Section 21 provided certainty: two months’ notice, no drawn-out battles, quicker repossession.
It protected landlords from endless non-payment or disruption while keeping the sector viable.
Abolishing it won’t reduce evictions or homelessness as promised and that’s because the underlying causes won’t be going away.
That is arrears, tenancy breaches, anti-social behaviour and subletting. I could go on, but I’m wary that my comments will be deemed as being critical about tenant behaviour.
And we can’t have that because only landlords can be seen as being badly behaved.
But here’s the rub: Section 8 processes are notoriously slow and expensive.
The courts remain clogged, legal fees can hit thousands, and rent losses mount during delays.
A landlord without income
No one outside of the sector seems to appreciate that many landlords will face months without income or control over their own asset.
Eviction numbers won’t drop – they’ll become messier, more adversarial and potentially more frequent in contested cases.
I’m guessing that I’ll soon be writing about landlords having to deal with all sorts of made-up nonsense besmirching their character as tenants get to remain in the property for free, thanks to lenient judges.
Worse still, the real hammer blow is already landing as small landlords are exiting en masse.
Surveys and reports show sharp rises in rental properties hitting the sales market, with many previously let homes not re-entering the sector.
Those with one or two properties point to the Act’s burdens which bring higher risks, compliance costs and uncertain possession as the final straw.
Larger corporate landlords may absorb the hit, but the backbone of the private rented sector of individual owners is shrinking fast.
It looks like there has been a ‘fire sale’ ahead of the ban which has already displaced tenants under existing Section 21 notices, often to sell.
Tenant activists and media outlets deny a landlord exodus and ignore their own campaigns which led to this impasse.
Section 21 own goal
This is the ultimate own goal. Activists like Shelter and Generation Rent, along with politicians chasing votes, sold the abolition as a ‘game changer’ for tenants.
But in doing so, they ignored why Section 21 existed in the first place which was to encourage investment in rented homes by balancing landlord and tenant rights.
The reasons include protecting landlords from bad tenants and enabling quick recovery.
But those reasons haven’t vanished and the sector won’t become magically risk-free.
A contracting private rented sector, rising costs passed to tenants and blame directed to the very people they drove away.
Good landlords, those of us who maintain properties, offer fair terms and provide safe homes, will continue selling to avoid the hassle.
The bad ones will stay and continue ignoring laws, exploiting loopholes or cutting corners.

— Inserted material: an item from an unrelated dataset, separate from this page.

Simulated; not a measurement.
{"formula": "LaIr2Ge4", "space_group": "Pnma", "property": "Bader charges", "method": {"name": "r²SCAN, with Bader's analysis of the density", "program": "our DFT code", "known_error": "In our tests on over 100 crystals, our DFT code's and VASP's mean charges of an element differed by 0.01 e in the median, and by about 0.3 e at most, in perchlorates, where our DFT code's match a calculation with all the electrons."}, "notes": ["Sites are numbered by element in the order of the structure's list, and are given only where an element's atoms differ by 0.05 e or more.", "A Bader charge is not an oxidation state: in a salt it's usually smaller, and in an alloy it also counts how the atoms share the space.", "Our own script averages the atoms' charges, and gives any maximum of the density on a bond between two like atoms of a non-metal or metalloid to those atoms.", "Electrons between the atoms, as in an electride, count as an atom's unless the density has a maximum there.", "The values leave out spin–orbit coupling."], "values": {"mean_charges_e": {"La": 1.49, "Ir": -1.11, "Ge": 0.18}, "charges_of_unlike_sites_e": {"Ge1": 0.46, "Ge2": 0.04, "Ge3": 0.16, "Ge4": 0.07}, "mean_basin_volumes_Å3": {"La": 19.5, "Ir": 21.3, "Ge": 16.0}}, "structure": {"cell": {"a": 17.536, "b": 4.286, "c": 6.719}, "sites": [["La", "4c", 0.1416, 0.25, 0.0066], ["Ir", "4c", 0.2095, 0.25, 0.4927], ["Ir", "4c", 0.4682, 0.25, 0.2453], ["Ge", "4c", 0.0658, 0.25, 0.5315], ["Ge", "4c", 0.3048, 0.25, 0.7882], ["Ge", "4c", 0.3189, 0.25, 0.1971], ["Ge", "4c", 0.4689, 0.25, 0.6372]], "relaxed_in": "r²SCAN", "starting_structure": "a calculated one from the Alexandria database"}, "ground_state": {"method": "r²SCAN", "program": "our DFT code", "energy_above_hull_meV_per_atom": 41, "magnetic_order": "none"}, "run_times": {"this_property": ["Our DFT code, r²SCAN single point with Bader charges (28 atoms, 160 k-points): 74 s on 16 vCPUs (Intel Xeon)."]}}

The real shame is that politicians and campaigners know little about how landlords actually operate: balancing mortgages, repairs, voids and risks on often modest margins.
They treat private renting as an endless tap of housing for them to utilise, not a business sustained by confidence.
Scrapping Section 21 erodes that confidence without fixing courts or incentives.
The Renters’ Rights Act may deliver headlines, but it won’t deliver more secure homes.
It will shrink supply and punish the very renters it claims to protect.
When homelessness persists or worsens, and rents soar, the finger-pointing will be revealing.
Those tenant advocates won’t admit their role in this mess because they’ll just find new villains.
Landlords, meanwhile, will have already voted with their feet and they won’t be coming back.
Until next time,
The Landlord Crusader
Crusader update: Two-tier Starmer is at it again! He told the commons this week: “Renters should have security and I condemn any unfair evictions. I’m proud to be abolishing Section 21, a practice that has pushed thousand of households into homelessness.” Proud? Come back after the summer (if you are still in the job) and explain what has happened with your pride and a law that won’t deliver what you claim. Loon.